Other senior royals and business leaders were also present at the state banquet (Photo: Getty)
The Queen’s State Banquet for President Donald Trump this week (Photo: Getty)

Horses on the streets of London

Life at Hyde Park Barracks is busy; the morning exercise through the streets of London is at 7am, after which preparations for Queen’s Life Guard commence.

As well as the plumes on top of their metal helmets – red for the Blues and Royals and white for the Life Guards – ceremonial kit comprises a metal cuirass (a breast- and back-plate of armour) and heavy leather jackboots, all of which must be pristine. Up to eight hours of work can go into the boots alone.

Trooper Kyle Tagg of the Blues and Royals is also riding on his first QBP this year, and admits he is “100 per cent excited” about it. “You don’t join the Household Division not to parade in front of the Queen.”

The ‘Blue Mafia’

Among the 1,400 Household Division soldiers on QBP this year are the cavalry’s riding staff, nicknamed the “Blue Mafia”, after their navy uniforms. Staff Corporal Carl Lacey, a senior riding instructor, has been in the regiment for 19 years. His role on the parade is to look after the young horses still in training.

“They’re babies, so they won’t have seen the crowds before,” he says. There is little that can be done if a cavalry horse decides that enough is enough on parade. “The best thing to do is sit tight,” says SCpl Lacey.

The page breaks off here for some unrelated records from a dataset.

## pristine Cu(111), reaction [C2H5O]* + HfCl4 → Cl* + [C2H5O]HfCl3 at a full inhibitor layer of ethanol (bound by EtOH → C2H5O* + ½ H2; 4.7 per nm²), 1.48 nm² cell
optB88-vdW//r²SCAN+rVV10 results
remark: not checked against measurements; a lower path may exist; the top may be a constrained point on the way into the layer
transition-state energy (relative to the separated reactants): -0.15 eV

## amorphous SiO2 with 4.1 OH per nm², reaction O-H* + Hf(NO3)4 → O-Hf(NO3)3* + HNO3 at a full inhibitor layer of acetic acid (bound by AcOH + OH* → C2H3O2* + H2O; 3.4 per nm²), 1.45 nm² cell
r²SCAN+rVV10 results
remark: not checked against measurements; one patch of a glass that a learned potential made; the slab has a lower form
transition-state energy (relative to the separated reactants): 0.11 eV
activation barrier (from the adsorbed state): 1.63 eV
shift of the transition-state energy by the inhibitor (inhibited less uninhibited surface, each at its best site): 0.60 eV
reaction energy (from the separated reactants to the adsorbed products): 0.08 eV
reaction energy (from the separated reactants to the separated products): -0.02 eV

## amorphous HfO2 with 6.7 OH per nm², reaction O-H* + HfCl4 → O-HfCl3* + HCl at a full inhibitor layer of bis(dimethylamino)dimethylsilane (bound by SiMe2(NMe2)2 + H* → SiC4H12N* + C2H7N; 1.7 per nm²), less one molecule per cell,, 1.19 nm² cell
HSE06-D3(BJ)//r²SCAN+rVV10 results
remark: not checked against measurements; from a constrained structure, not a true saddle; one patch of a glass that a learned potential made; the true top may be higher
transition-state energy (relative to the separated reactants): -1.58 eV
activation barrier (from the adsorbed state): 0.88 eV
shift of the transition-state energy by the inhibitor (inhibited less uninhibited surface, each at its best site): 0.18 eV

## OH-terminated amorphous TiO<sub>2</sub> (4.1 OH nm⁻²), reaction [C5H5N]H* + Ru(EtCp)2 → [C5H5N]Ru(EtCp)* + EtCpH (Ru(EtCp)2 = bis(ethylcyclopentadienyl)ruthenium) at a full inhibitor layer of pyridine (bound by pyridine + H* → C5H6N*; 1.4 per nm²), less one molecule per cell,, 1.46 nm² cell
rev-vdW-DF2//r²SCAN+rVV10 results
remark: not checked against measurements; one patch of a glass that a learned potential made
transition-state energy (relative to the separated reactants): 1.22 eV
activation barrier (from the adsorbed state): 2.03 eV
reaction energy (from the separated reactants to the adsorbed products): 0.27 eV
reaction energy (from the separated reactants to the separated products): 0.91 eV

## SiOCN (amorphous, 11 at% H, model formula Si<sub>40</sub>O<sub>40</sub>N<sub>18</sub>C<sub>10</sub>H<sub>14</sub>), reaction Si-N + HCl → Si-Cl + H-N of one molecule with one Si-N bond, at one 1.74 Å bond picked as typical, with the attacked Si bonded to 3 O and 1 N, and the leaving N to 1 H and 2 Si at angles of 107° and 139° to the bond
rev-vdW-DF2 on r²SCAN+rVV10 geometries results
remark: barely checked against measurements; the glass is a bond-switching model; probably about 0.2 eV too low, to judge by coupled cluster on molecules; the attacked bond doesn't fully break
transition-state energy (relative to the free gas and the empty glass): 1.45 eV
activation barrier (from the molecule's lowest state beside the bond): 1.93 eV

## hydroxylated monoclinic ZrO2(-111), with 4.5 bridging OH per nm², reaction HfCp2Cl2 → Hf(C5H5)2Cl* + Cl* (HfCp2Cl2 = dichlorobis(cyclopentadienyl)hafnium), 1.33 nm² cell
optB88-vdW//r²SCAN+rVV10 results
remark: r2SCAN+rVV10 missed its lab check on barriers
transition-state energy (relative to the separated reactants): -1.46 eV

## pristine Ru(0001), reaction HfCl4 → HfCl3* + Cl* at a full inhibitor layer of benzenethiol (bound by PhSH → C6H5* + S* + ½ H2; 1.9 per nm²), 1.57 nm² cell
r²SCAN+rVV10 results
remark: not checked against measurements; a higher saddle may lie on the way; from a constrained structure, not a true saddle; the inhibitors move aside, over an unknown barrier
transition-state energy (relative to the separated reactants): -0.19 eV
activation barrier (from the adsorbed state): 0.59 eV
shift of the transition-state energy by the inhibitor (inhibited less uninhibited surface, each at its best site): 2.63 eV

## a-Si<sub>3</sub>N<sub>4</sub> surface bearing 4.3 NH<sub>2</sub> groups and 4.3 NH groups per nm², reaction [C5H7O2]* + Ru(dmbd)(CO)3 → [C5H7O2]Ru(dmbd)(CO)2* + CO (Ru(dmbd)(CO)3 = tricarbonyl(2,3-dimethylbutadiene)ruthenium) at a full inhibitor layer of acetylacetone (enol) (bound by Hacac + NH2* → C5H7O2* + NH3; 3.4 per nm²), 1.16 nm² cell
rev-vdW-DF2//r²SCAN+rVV10 results
remark: not checked against measurements; an unconfirmed saddle; its edge-sharing tetrahedra may be unusually reactive; one patch of a glass that a learned potential made; the slab has a lower form
transition-state energy (relative to the separated reactants): 1.06 eV
activation barrier (from the adsorbed state): 1.58 eV

## amorphous InGaZnO4 with 6.9 OH per nm², reaction O-H* + HfCl4 → O-HfCl3* + HCl at a full inhibitor layer of butanethiol (bound by BuSH + OH* → C4H9S* + H2O; 5.2 per nm²), 1.16 nm² cell
HSE06-D3(BJ)//r²SCAN+rVV10 results
remark: not checked against measurements; a higher saddle may lie on the way; from a constrained structure, not a true saddle; one patch of a glass that a learned potential made; the slab has a lower form; the true top may be higher
transition-state energy (relative to the separated reactants): 0.49 eV
activation barrier (from the adsorbed state): 1.07 eV
shift of the transition-state energy by the inhibitor (inhibited less uninhibited surface, each at its best site): 2.38 eV

## pristine W(110), reaction MoF6 → MoF6* (between the inhibitors) at a full inhibitor layer of pyridine (bound by pyridine → C5H4N* + ½ H2; 4.7 per nm²), less one molecule per cell,, 1.48 nm² cell
r²SCAN+rVV10 results
remark: not checked against measurements; the inhibitors move aside, over an unknown barrier; the top may be a constrained point on the way into the layer
transition-state energy (relative to the separated reactants): -2.36 eV

## pristine Mo(110), reaction Mo(NtBu)2(NMe2)2 → Mo(NtBu)(NMe2)2* + NtBu* (Mo(NtBu)2(NMe2)2 = bis(tert-butylimido)bis(dimethylamido)molybdenum) at a full inhibitor layer of pyridine (bound by pyridine → C5H4N* + ½ H2; 4.6 per nm²), less one molecule per cell,, 1.54 nm² cell
rev-vdW-DF2//r²SCAN+rVV10 results
remark: not checked against measurements; from a constrained structure, not a true saddle; its electronic state is in doubt; the inhibitors move aside, over an unknown barrier
transition-state energy (relative to the separated reactants): 4.31 eV
activation barrier (from the adsorbed state): 5.10 eV
shift of the transition-state energy by the inhibitor (inhibited less uninhibited surface, each at its best site): 8.51 eV

## pristine TiN(100), reaction Ru(EtCp)2 → C14H17Ru* + H* (by C-H scission, on the surface's metal atoms; Ru(EtCp)2 = bis(ethylcyclopentadienyl)ruthenium) at a full inhibitor layer of trimethoxy(phenyl)silane (bound by SiPh(OMe)3 → SiC8H11O2* + CH3O*; 1.1 per nm²), less one molecule per cell,, 1.78 nm² cell
rev-vdW-DF2//r²SCAN+rVV10 results
remark: not checked against measurements; from a constrained structure, not a true saddle; other bonds change too
transition-state energy (relative to the separated reactants): 0.10 eV
activation barrier (from the adsorbed state): 1.18 eV
shift of the transition-state energy by the inhibitor (inhibited less uninhibited surface, each at its best site): -0.38 eV

## amorphous Al2O3 with 7.2 OH per nm², reaction Mo(CO)6 → Mo(CO)5* + CO at a full inhibitor layer of hexafluoroacetylacetone (enol) (bound by Hhfac + OH* → C5HO2F6* + H2O; 2.7 per nm²), less one molecule per cell,, 1.11 nm² cell
r²SCAN+rVV10 results
remark: not checked against measurements; an unconfirmed saddle; one patch of a glass that a learned potential made; the slab has a lower form
transition-state energy (relative to the separated reactants): 1.33 eV
activation barrier (from the adsorbed state): 1.94 eV

## clean Si(001)-(2×1) surface with rebonded SB step edges, reaction Ge2H6(g) → Ge2H5* + H* (dissociative adsorption) at two neighbouring rebonded atoms at a step's foot (bare Si and bare Si), 4.73 nm² cell
r²SCAN+rVV10 results
remark: this method missed its lab check on barriers; the steps were kept buckled, though a level form with spins is lower in some methods
transition-state energy (relative to the separated reactants): -0.62 eV

## bare Cu2O(111), ligand transfer O* + SOCl2 → O-SOCl* + Cl*, which hands Cl to a top Cu atom (originally bonded to 1 O), 1.24 nm² cell
r²SCAN+rVV10 results
remark: not checked against measurements; a higher saddle may lie on the way; a lower path may exist; the path was followed in a higher electronic state; the saddle covers only a later part of the step; the saddle may be that of another motion
transition-state energy (relative to the separated reactants): -1.91 eV

## Cl-terminated Si<sub>0.5</sub>Ge<sub>0.5</sub>(100)-(2×1) (one Cl per dimer atom), reaction Cl* + Ge2H6 → H* + GeH2(GeH3)Cl, 1.22 nm² cell
ωB97M-V//r²SCAN+rVV10 results
remark: r2SCAN+rVV10 missed its lab check on barriers; a lower path may exist; one random arrangement of the alloy
transition-state energy (relative to the separated reactants): 1.19 eV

He is famous for being able to walk into a yard and name every horse. “About 10 years ago I managed to name 37 out of 40 horses just looking at their faces.”

(Photo: Getty)

The drum horses

While the horses are used to going out on parade every day for Queen’s Life Guard duties, in the stables at Hyde Park there’s a group of horses with a different job – the drum horses.

These four Shire horses are looked after by Trooper William Calcott-James from the Life Guards. He rides them out on the road at walking pace. “We want a horse that doesn’t want to trot or canter so on the parades they’re not mucking around,” he says.

While the cav blacks are big, the drum horses tower over them. Young Harry, for instance, who is yet to pass out of drum horse school and be officially named by the Queen, is 18.2 hands (6ft 2in).

The Queen’s Birthday Parade

It’s an enormous privilege to be involved in the Queen’s Birthday Parade, says Corporal of Horse Garreth Cowen of the Blues and Royals. “For that moment in time, there’s no divisions in the country, or at least it feels that way. To say you’ve ridden on that parade in full state kit is pretty special.”

Col Williams has seen a lot of soldiers come and go through the regiment. “Ask them what’s your best day in the army, and they’ll say the QBP. These are the memories that will live forever.”